There is no way to sugar coat it; the camera sucks.  Pictures turned out badly in all lighting conditions.  Colors were washed out, images were hazy and grainy and fine details were fuzzy at best.  As you can see from one of our sample shots the camera just plain messed up.  There really is nothing good to say about the camera other than that Android gives users the option to geotag pictures with GPS location information.  There are no settings, what you see is what you get, and what you get is terrible.  We’ve seen better image quality images from VGA phones, the G1’s performance is flat out unacceptable for a 3.2 megapixel module with autofocus.   Furthermore, right now there is no video capture.  Developers, get working!


The G1 is a bit thin on multimedia, and developers need to step up to the plate quickly.  The music player is good enough; it is the only phone we’ve tested besides the iPhone that properly read both ID3 and album art from all six of our test albums, and the interface is intuitive.  It’s nowhere near as pretty as Apple’s interface, but it gets the job done and is certainly not ugly.  AAC, AAC+, AMR-NB, MIDI, MP3, WMA, WMV file formats are supported.

Options are sparse, you really only get Shuffle and Repeat, but over the air downloads from the Amazon MP3 store make it more robust for sure.  The library is excellent though, on par with Apple for sure and much better than we’ve seen on recent HTC devices.  The miniUSB headset jack is a setback because the included headphones are nothing special and adapters are cumbersome.

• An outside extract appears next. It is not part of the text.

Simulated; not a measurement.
{"formula": "TlFeScCl6", "space_group": "C2", "property": "electric field gradients and quadrupole couplings", "method": {"name": "r²SCAN+U+rVV10 (U = 2.5 eV on Fe)", "program": "dft", "known_error": "In our tests on 74 crystals, none a known magnet or with a U, 83 quadrupole couplings lay typically 10% from the measured ones, but small ones can be far off, and in four salts with nearly degenerate d orbitals Fe's Mössbauer splittings were mostly 1.6 to 3 times too large."}, "notes": ["The gradients are for atoms at rest. Vzz is the tensor's principal value of largest size. A coupling is the size of eQVzz/h, for the isotope's tabulated quadrupole moment Q (Stone, IAEA, INDC(NDS)-0833, 2021). A site's number counts its element's sites in the structure's order.", "Spin–orbit coupling is left out, which can move the gradients at and beside Tl. In our tests it moved some heavy elements' by next to nothing, and Bi's in Bi₂Se₃ by over half.", "We haven't compared a gradient at Tl with measurement, so the known error doesn't cover it.", "The gradients are those of the magnetic state, whose order, uneven filling of the orbitals or slight distortion can give a site a gradient or an asymmetry that the structure's symmetry forbids. Where it makes a site's atoms differ, the largest is given. An NQR line leaves out the hyperfine field of that order, which would split it.", "The remaining notes are on the crystal's structure and ground state.", "The crystal's structure is within 0.1 Å of space group P312.", "In our tests on five chlorides and bromides, the gap in r²SCAN with a U was up to 1.5 eV too narrow.", "r²SCAN+U+rVV10 can choose the wrong magnetic order, or give one to a crystal that really has none.", "With a U, an order of the d orbitals can distort a crystal far more than it really does."], "caution": "Some of these results are doubtful; see the notes after them.", "values": {"sites": {"Tl": {"Vzz_1e21_V_per_m2": -4.9, "asymmetry": 0.12}, "Fe": {"Vzz_1e21_V_per_m2": 20.3, "asymmetry": 0.09}, "Sc": {"Vzz_1e21_V_per_m2": -0.21, "asymmetry": 0.82, "isotope": "45Sc", "quadrupole_coupling_size_MHz": 1.12, "highest_NQR_line_MHz": 0.223}, "Cl1": {"Vzz_1e21_V_per_m2": -6.28, "asymmetry": 0.18, "Vzz_axis": "at 89° to its shortest bond (to Fe)", "isotope": "35Cl", "quadrupole_coupling_size_MHz": 12.4, "highest_NQR_line_MHz": 6.24}, "Cl2": {"Vzz_1e21_V_per_m2": -5.98, "asymmetry": 0.24, "Vzz_axis": "at 89° to its shortest bond (to Fe)", "isotope": "35Cl", "quadrupole_coupling_size_MHz": 11.8, "highest_NQR_line_MHz": 5.96}, "Cl3": {"Vzz_1e21_V_per_m2": -5.91, "asymmetry": 0.1, "Vzz_axis": "at 83° to its shortest bond (to Sc)", "isotope": "35Cl", "quadrupole_coupling_size_MHz": 11.7, "highest_NQR_line_MHz": 5.85}}}, "structure": {"cell": {"a": 6.465, "b": 11.199, "c": 6.898, "beta": 90.22}, "sites": [["Tl", "2a", 0, 0, 0], ["Fe", "2b", 0, 0.6663, 0.5], ["Sc", "2b", 0, 0.3316, 0.5], ["Cl", "4c", 0.1264, 0.5002, 0.706], ["Cl", "4c", 0.1842, 0.8139, 0.7048], ["Cl", "4c", 0.1859, 0.1874, 0.7102]], "relaxed_in": "r²SCAN+U+rVV10 (U = 2.5 eV on Fe)", "starting_structure": "a calculated one from the Alexandria database"}, "ground_state": {"method": "r²SCAN+U+rVV10", "program": "dft", "energy_above_hull_meV_per_atom": 25, "magnetic_order": "antiferromagnetic", "kind_of_order_is_decided_in_this_method": false}, "notes_on_the_results": {"notes": ["By Löwdin's projections, Cl1's p orbital along the axis of Vzz holds 1.91 electrons, and the two across it 1.80 each on average; Cl2's p orbital along the axis of Vzz holds 1.91 electrons, and the two across it 1.80 each on average; Cl3's p orbital along the axis of Vzz holds 1.91 electrons, and the two across it 1.80 each on average. These counts move charge from anions to cations, so they compare only between sites with like neighbours, and to about 0.03 electron. In our tests an imbalance of under 0.2 electron followed the gradient poorly.", "Where the asymmetry is near 1, Vzz's sign and axis say little.", "The remaining notes are on the crystal's structure and ground state.", "The crystal's relaxation began in space group P312 with 9 atoms in the primitive cell, and didn't keep that symmetry.", "The magnetic order is undecided, since the lowest states are too close to rank with confidence.", "The gap depends on the order: in r²SCAN+U+rVV10 and on the same k-points, another state, with a net moment of 4.0 μB per formula unit, has a gap that is 0.06 eV narrower.", "The electrons with a U may settle in several states, and this is the lowest that a search found in this cell."]}, "run_times": {"this_property": ["r²SCAN+U+rVV10 single point with electric field gradients (18 atoms, 72 k-points, spin-polarised): 87 s on 16 vCPUs (Intel Xeon).", "r²SCAN+U+rVV10 single point (18 atoms, 72 k-points, spin-polarised): 1.9 min on 16 vCPUs (Intel Xeon).", "Together these used 53 vCPU-minutes."]}}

There is no native video player, which is a big omission.  We grabbed Video Player from the Android Market.  It's a good, basic solution that plays MPEG4 or 3GPP videos with H.263 and H.264 video and MP3, AAC or AMR audio.  Rotating the device switches between landscape and portrait mode, and videos looked crisp on the large screen.  Like stereo Bluetooth, we're not quite sure how Google approved the launch without such a basic function but this is a perfect example of how developers will plug the holes.

G1 features a stand-alone YouTube client, though it is not as impressive as the one found on HTC Windows Mobile devices.  The functionality is the same, but we prefer the layout of the WinMo client.  In this mode videos play full screen, and looked good even over EDGE.  Over Wi-Fi they were crystal clear.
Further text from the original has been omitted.